“What is emotional mugging?” Ty Segall rhetorically asks us in a video preview for his new record, mocking the ‘you believe what I say because I’m in a lab coat’ bullshit of pseudo-scientific adverts, as Casio keyboard muzak plays in the background. Luckily Dr Segall is on hand to explain it to us: “a response to our hyper-digital sexual landscape … and essential practice in the age of digital intimacy … non-verbal and non-physical emotional exchange”. What he’s getting at is a well-trodden path by this point. Instead of bringing us closer together, technology is actually pushing us further away from each other and making any sort of meaningful connection more difficult.

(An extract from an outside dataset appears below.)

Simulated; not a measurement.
{"formula": "Sc5Si3", "space_group": "P6_3/mcm", "property": "surface energy and work function", "of": {"face": "(1 0 -1 0)", "terminations": ["Sc, with Sc at 0.62 Å and Si at 1.04 Å beneath it as cut", "ScSi, with Sc at 1.65 Å beneath it as cut"]}, "method": {"name": "r²SCAN on a slab", "program": "dft", "known_error": "In our r²SCAN tests, work functions were 0.2 eV too low on average and up to 0.7 (37 faces of 16 crystals), and five elements' mean surface energies within 21% of measurement; compounds' are untested."}, "notes": ["The surface stress is rough: in our test on one face of a metal, it went from 0.8 to 1.9 N/m with the mesh and the thickness.", "The cut breaks 26.1 Sc–Sc (3.31 to 3.49 Å) and 17.4 Sc–Si (2.72 to 2.83 Å) bonds per nm², for the two new faces together.", "The slab's two sides differ, so its energy and stress are their means, and any pair of numbers is in the order of the terminations.", "The slab is bare and stoichiometric. A learned potential (PET-OMat) chose its cut and starting positions, from which r²SCAN relaxed it, with its middle held. A reconstruction may have been missed, and no other thickness was tried."], "caution": "The crystal's structure or ground state is in some doubt; see the notes after the results.", "values": {"mean_surface_energy_J_per_m2": 1.63, "work_function_eV": [3.04, 3.27], "mean_tensile_surface_stress_averaged_over_directions_N_per_m": 0.7, "outer_atoms_move_out_from_slab_middle_A": [{"Sc": -0.17}, {"Sc": 0.06, "Si": -0.06}]}, "structure": {"cell": {"a": 7.888, "c": 5.834}, "sites": [["Sc", "4d", "1/3", "2/3", 0], ["Sc", "6g", 0.242, 0, 0.25], ["Si", "6g", 0.6057, 0, 0.25]], "relaxed_in": "r²SCAN", "starting_structure": "a calculated one from the Materials Project", "slab": {"atoms": 32, "thickness_A": 13.7, "surface_cell": {"a": 5.83, "b": 7.89, "gamma": 90.0}}}, "ground_state": {"method": "r²SCAN", "program": "dft", "energy_above_hull_meV_per_atom": 0, "magnetic_order": "none"}, "notes_on_the_results": {"notes": ["The remaining notes are on the crystal's structure and ground state.", "Learned potentials relaxed some other structures of this formula and put them higher, and DFT didn't calculate them, so one may still be lower."]}, "run_times": {"this_property": ["The learned potential PET-OMat, first guess at the structure, which DFT may not use (16 atoms): 9 s on 4 vCPUs (Intel Xeon).", "The learned potential PET-OMat, screening and relaxations of candidate slabs, 3 runs (at most 112 atoms): from 62 s (1 face) to 4.8 min (12 faces) on 16 vCPUs (AMD EPYC), summing to 7.4 min.", "r²SCAN relaxation in a fixed cell, 6 runs (cell with vacuum): from 81 s (32 atoms, 25 k-points, 4 steps) to 43 min (96 atoms, 12 k-points, 8 steps) on 16 vCPUs, summing to 73 min.", "r²SCAN single point, 10 runs: from 11 s (16 atoms, 588 k-points) to 19 min (96 atoms, 24 k-points, cell with vacuum) on 16 vCPUs (Intel Xeon), summing to 31 min.", "Together these used 30 vCPU-hours.", "These runs were for 6 cuts of its faces together."]}}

Its unclear whether Segall really is trying to make a point about contemporary human relations with this new album or if this is purposefully obfuscating jargon. But if you’re using ‘Breakfast Eggs’ as an example, it doesn’t suggest any such nuanced approach to human relations. “Candy, I want your candy” he purrs, and it sounds more like a sordid late night encounter in a car park involving wandering hands, rather than a thoughtful reflection on technologies influence of emotional intimacy. ‘Emotional Mugging’ probably doesn’t have any fixed meaning, merely a juxtaposition that helps capture the “this is so wrong but it feels so right” sleaze everything on this album has been thickly coated in. This thing is dirty. Like weird smelling stuff under your fingernails kind of dirty, and a huge sound so all encompassing, it almost sucks the oxygen right out of the room.

But all the adjectives that you could attach to a raw, lo-fi garage record like this seems to detract from just how listenable a record it is. This thing grooves, and has melody in spades. Even calling it lo-fi feels like a disservice, when so much of the records sound and texture goes into making its queasy atmosphere and feel. The distortion on ‘Diversion’ is nothing short of monstrous and gives the run of the mill garage rock tune an undercurrent of bubbling anxiety. “Let’s ride” he suggests in ‘Emotional Mugger/Leopard Priestess’, but there’s a subconscious knowledge the good times are eventually going to burn out. The strange disjointed rhythm and toy-like organ sound on ‘Squealer’ makes a kind of deranged kids TV theme song. In fact the unconventional use of syncopation on much of this record goes a long way to creating its madcap landscape.

‘California Hills’ lurches between a Black Sabbath riff and frantic, sped up spasms. A bit like someone is fast-forwarding on a cassette to get to the good part again. “American Nightmare/ jilted generation / fingers on the pulse of their parents alienation” goes the chorus. The L.A the Ty is singing about is the same seedy and meretricious L.A of Ariel Pink and even a little bit David Lynch. Segall is perfectly happy spending his time with the freaks, the scumbags and the burnouts. ‘Candy Sam’, ‘Mandy Cream’ … in the most literal sense possible, these people sound like very unsavoury characters to be hanging around with. But that doesn’t mean they don’t make for interesting company. They’re the kind of people to show you the cities underbelly and teach you how to scratch it just right. All these characters come alive through Segalls’ vocals. He can sound coyly effeminate or drop his voice down to a low, deep croak, often adopting different voices in a single line. In ‘Big Baby Man (I Want a Mommy)’ he lets out an infantile sigh and the effect is nothing short of unnerving.

‘W.U.O.T.W.S’ is a simple but very effective narrative-framing device. After all the debauchery we’re left with sonic snippets of previous songs bleeding in. It’s the swirling happening in your soup for brains as you begin to regain consciousness at try and piece together what you just put your body through. Did I really say that? Did that really happen? ‘The Magazine’ is the comedown that follows, and all the paranoia and cold sweats that come with it. Insistent disembodied handclaps ring out and its like coming to the realisation that these racing thoughts aren’t going to be stopping any time soon.

I’ve never been a total Ty Segall devotee. To me he has always been the super prolific garage rocker that we had to settle for after the tragic loss of Jay Reatard. If you want evidence Reatard was the more interesting songwriter, compare his wilfully oddball Matador Singles ’08 compilation and Segall’s own competent but more by the numbers Singles 2007 -2010. But on Emotional Mugger Segall’s produced a record that lives in its own fully formed universe. There’s a strange darkness to this album and something almost hellish in the hedonism it revels in. I won’t pretend to have listened to everything Segall has put out, its an intimidatingly large catalogue to say the least. But if this isn’t one of the best things he’s ever done, then I should have been paying more attention.